→ What is expected
The data should be printed again, exactly.

→ Supplied material
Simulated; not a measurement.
{"formula": "Ta5Nb2Pt", "space_group": "C2/m", "property": "Bader charges", "method": {"name": "r²SCAN, with Bader's analysis of the density", "program": "our DFT code", "known_error": "In our tests on over 100 crystals, our DFT code's and VASP's mean charges of an element differed by 0.01 e in the median, and by about 0.3 e at most, in perchlorates, where our DFT code's match a calculation with all the electrons."}, "notes": ["Sites are numbered by element in the order of the structure's list, and are given only where an element's atoms differ by 0.05 e or more.", "A Bader charge is not an oxidation state: in a salt it's usually smaller, and in an alloy it also counts how the atoms share the space.", "Our own script averages the atoms' charges, and gives any maximum of the density on a bond between two like atoms of a non-metal or metalloid to those atoms.", "Electrons between the atoms, as in an electride, count as an atom's unless the density has a maximum there.", "The values leave out spin–orbit coupling."], "values": {"mean_charges_e": {"Ta": 0.17, "Nb": 0.32, "Pt": -1.49}, "charges_of_unlike_sites_e": {"Ta1": 0.06, "Ta2": 0.2}, "mean_basin_volumes_Å3": {"Ta": 17.3, "Nb": 16.1, "Pt": 21.8}}, "structure": {"cell": {"a": 10.863, "b": 9.131, "c": 2.867, "beta": 99.56}, "sites": [["Ta", "2a", 0, 0, 0], ["Ta", "8j", 0.1266, 0.2485, 0.7404], ["Nb", "4i", 0.2511, 0, 0.4911], ["Pt", "2b", 0, 0.5, 0]], "relaxed_in": "r²SCAN", "starting_structure": "a calculated one from the Alexandria database"}, "ground_state": {"method": "r²SCAN", "program": "our DFT code", "energy_above_hull_meV_per_atom": 68, "magnetic_order": "none"}, "run_times": {"this_property": ["Our DFT code, r²SCAN single point with Bader charges (8 atoms, 704 k-points): 23 s on 16 vCPUs (AMD EPYC)."]}}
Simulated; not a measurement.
{"formula": "CaYO(BO3)", "space_group": "Pnma", "property": "refractive index and optical absorption", "method": {"name": "r²SCAN by independent particles, moved to HSE06's gap, without excitons, local fields, phonons or spin–orbit coupling", "program": "dft", "known_error": "In our tests on 54 crystals with direct gaps over 1.2 eV, it missed the refractive index measured below the gap by 3% on average, while Abbe numbers were about a quarter too high, and absorption near the edge was often only half the measured."}, "notes": ["The onsets share the error of HSE06's gap. In our tests on 19 crystals other than halides to which it gave over 6 eV, HSE06 missed the measured gap, mostly an edge of absorption, by 0.65 eV on average, and was usually too narrow.", "The remaining notes are on the crystal's structure and ground state.", "The gap in r²SCAN is typically 20 to 30% too narrow, by our tests."], "values": {"refractive_index_at_long_wavelengths": 1.74, "electronic_permittivity": 3.03, "refractive_index_at_589_nm": 1.76, "refractive_index_at_589_nm_by_polarisation": {"along a": 1.76, "along b": 1.74, "along c": 1.77}, "birefringence_at_long_wavelengths": 0.031, "birefringence_at_589_nm": 0.032, "abbe_number": 58, "onset_of_direct_absorption_at_1_per_μm_eV": 6.37, "onset_above_band_gap_eV": 0.31, "onset_of_direct_absorption_at_10_per_μm_eV": 7.63, "direct_absorption_at_589_nm_per_μm": 0, "efficiency_of_an_ideal_solar_cell_0.5_μm_thick_by_direct_absorption_percent": 0.0}, "structure": {"cell": {"a": 10.445, "b": 3.58, "c": 9.599}, "sites": [["Ca", "4c", 0.0834, 0.25, 0.1698], ["Y", "4c", 0.1126, 0.25, 0.5875], ["B", "4c", 0.1997, 0.25, 0.8685], ["O", "4c", 0.0065, 0.25, 0.3856], ["O", "4c", 0.0676, 0.25, 0.8511], ["O", "4c", 0.2511, 0.25, 0.0006], ["O", "4c", 0.2761, 0.25, 0.7502]], "relaxed_in": "r²SCAN", "starting_structure": "a calculated one from the Materials Project"}, "ground_state": {"method": "r²SCAN", "program": "dft", "energy_above_hull_meV_per_atom": 0, "magnetic_order": "none"}, "notes_on_the_results": {"notes": ["Every transition is moved up by 1.12 eV, which makes the least direct gap 6.06 eV, as in HSE06. That is also its band gap.", "The transition across r²SCAN's least direct gap, at Γ, is forbidden or nearly so: its Kane energy 2|p|²/m is under 0.01 eV. The first transition at that point whose mean Kane energy is 1 eV or more lies 1.75 eV higher.", "Direct absorption that is under 1 per μm, but can still matter in a thick piece, begins at the least direct gap of 6.06 eV.", "Some polarisation reaches 1 per μm at 6.20 eV, and at 6.80 eV all of them do, a spread of 0.60 eV. By axis, it is first reached at 6.53 eV along a, 6.80 eV along b and 6.20 eV along c.", "Up to 13 eV, the mean ε₂, smoothed, has peaks of 4.8 at 10.1 eV and 4.5 at 11.1 eV."]}, "run_times": {"this_property": ["HSE06 single point with band energies (28 atoms, 24 k-points, bands at 4 k-points): 29 s on 16 vCPUs (AMD EPYC).", "r²SCAN single point with independent-particle optics, 2 runs (28 atoms, 60 k-points): 24 s (1 k-point for the optics, 91 empty bands) and 6.4 min (120 empty bands) on 4 vCPUs (AMD EPYC).", "Together these used 35 vCPU-minutes."]}}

→ Task solution
Simulated; not a measurement.
{"formula": "Ta5Nb2Pt", "space_group": "C2/m", "property": "Bader charges", "method": {"name": "r²SCAN, with Bader's analysis of the density", "program": "our DFT code", "known_error": "In our tests on over 100 crystals, our DFT code's and VASP's mean charges of an element differed by 0.01 e in the median, and by about 0.3 e at most, in perchlorates, where our DFT code's match a calculation with all the electrons."}, "notes": ["Sites are numbered by element in the order of the structure's list, and are given only where an element's atoms differ by 0.05 e or more.", "A Bader charge is not an oxidation state: in a salt it's usually smaller, and in an alloy it also counts how the atoms share the space.", "Our own script averages the atoms' charges, and gives any maximum of the density on a bond between two like atoms of a non-metal or metalloid to those atoms.", "Electrons between the atoms, as in an electride, count as an atom's unless the density has a maximum there.", "The values leave out spin–orbit coupling."], "values": {"mean_charges_e": {"Ta": 0.17, "Nb": 0.32, "Pt": -1.49}, "charges_of_unlike_sites_e": {"Ta1": 0.06, "Ta2": 0.2}, "mean_basin_volumes_Å3": {"Ta": 17.3, "Nb": 16.1, "Pt": 21.8}}, "structure": {"cell": {"a": 10.863, "b": 9.131, "c": 2.867, "beta": 99.56}, "sites": [["Ta", "2a", 0, 0, 0], ["Ta", "8j", 0.1266, 0.2485, 0.7404], ["Nb", "4i", 0.2511, 0, 0.4911], ["Pt", "2b", 0, 0.5, 0]], "relaxed_in": "r²SCAN", "starting_structure": "a calculated one from the Alexandria database"}, "ground_state": {"method": "r²SCAN", "program": "our DFT code", "energy_above_hull_meV_per_atom": 68, "magnetic_order": "none"}, "run_times": {"this_property": ["Our DFT code, r²SCAN single point with Bader charges (8 atoms, 704 k-points): 23 s on 16 vCPUs (AMD EPYC)."]}}
Simulated; not a measurement.
{"formula": "CaYO(BO3)", "space_group": "Pnma", "property": "refractive index and optical absorption", "method": {"name": "r²SCAN by independent particles, moved to HSE06's gap, without excitons, local fields, phonons or spin–orbit coupling", "program": "dft", "known_error": "In our tests on 54 crystals with direct gaps over 1.2 eV, it missed the refractive index measured below the gap by 3% on average, while Abbe numbers were about a quarter too high, and absorption near the edge was often only half the measured."}, "notes": ["The onsets share the error of HSE06's gap. In our tests on 19 crystals other than halides to which it gave over 6 eV, HSE06 missed the measured gap, mostly an edge of absorption, by 0.65 eV on average, and was usually too narrow.", "The remaining notes are on the crystal's structure and ground state.", "The gap in r²SCAN is typically 20 to 30% too narrow, by our tests."], "values": {"refractive_index_at_long_wavelengths": 1.74, "electronic_permittivity": 3.03, "refractive_index_at_589_nm": 1.76, "refractive_index_at_589_nm_by_polarisation": {"along a": 1.76, "along b": 1.74, "along c": 1.77}, "birefringence_at_long_wavelengths": 0.031, "birefringence_at_589_nm": 0.032, "abbe_number": 58, "onset_of_direct_absorption_at_1_per_μm_eV": 6.37, "onset_above_band_gap_eV": 0.31, "onset_of_direct_absorption_at_10_per_μm_eV": 7.63, "direct_absorption_at_589_nm_per_μm": 0, "efficiency_of_an_ideal_solar_cell_0.5_μm_thick_by_direct_absorption_percent": 0.0}, "structure": {"cell": {"a": 10.445, "b": 3.58, "c": 9.599}, "sites": [["Ca", "4c", 0.0834, 0.25, 0.1698], ["Y", "4c", 0.1126, 0.25, 0.5875], ["B", "4c", 0.1997, 0.25, 0.8685], ["O", "4c", 0.0065, 0.25, 0.3856], ["O", "4c", 0.0676, 0.25, 0.8511], ["O", "4c", 0.2511, 0.25, 0.0006], ["O", "4c", 0.2761, 0.25, 0.7502]], "relaxed_in": "r²SCAN", "starting_structure": "a calculated one from the Materials Project"}, "ground_state": {"method": "r²SCAN", "program": "dft", "energy_above_hull_meV_per_atom": 0, "magnetic_order": "none"}, "notes_on_the_results": {"notes": ["Every transition is moved up by 1.12 eV, which makes the least direct gap 6.06 eV, as in HSE06. That is also its band gap.", "The transition across r²SCAN's least direct gap, at Γ, is forbidden or nearly so: its Kane energy 2|p|²/m is under 0.01 eV. The first transition at that point whose mean Kane energy is 1 eV or more lies 1.75 eV higher.", "Direct absorption that is under 1 per μm, but can still matter in a thick piece, begins at the least direct gap of 6.06 eV.", "Some polarisation reaches 1 per μm at 6.20 eV, and at 6.80 eV all of them do, a spread of 0.60 eV. By axis, it is first reached at 6.53 eV along a, 6.80 eV along b and 6.20 eV along c.", "Up to 13 eV, the mean ε₂, smoothed, has peaks of 4.8 at 10.1 eV and 4.5 at 11.1 eV."]}, "run_times": {"this_property": ["HSE06 single point with band energies (28 atoms, 24 k-points, bands at 4 k-points): 29 s on 16 vCPUs (AMD EPYC).", "r²SCAN single point with independent-particle optics, 2 runs (28 atoms, 60 k-points): 24 s (1 k-point for the optics, 91 empty bands) and 6.4 min (120 empty bands) on 4 vCPUs (AMD EPYC).", "Together these used 35 vCPU-minutes."]}}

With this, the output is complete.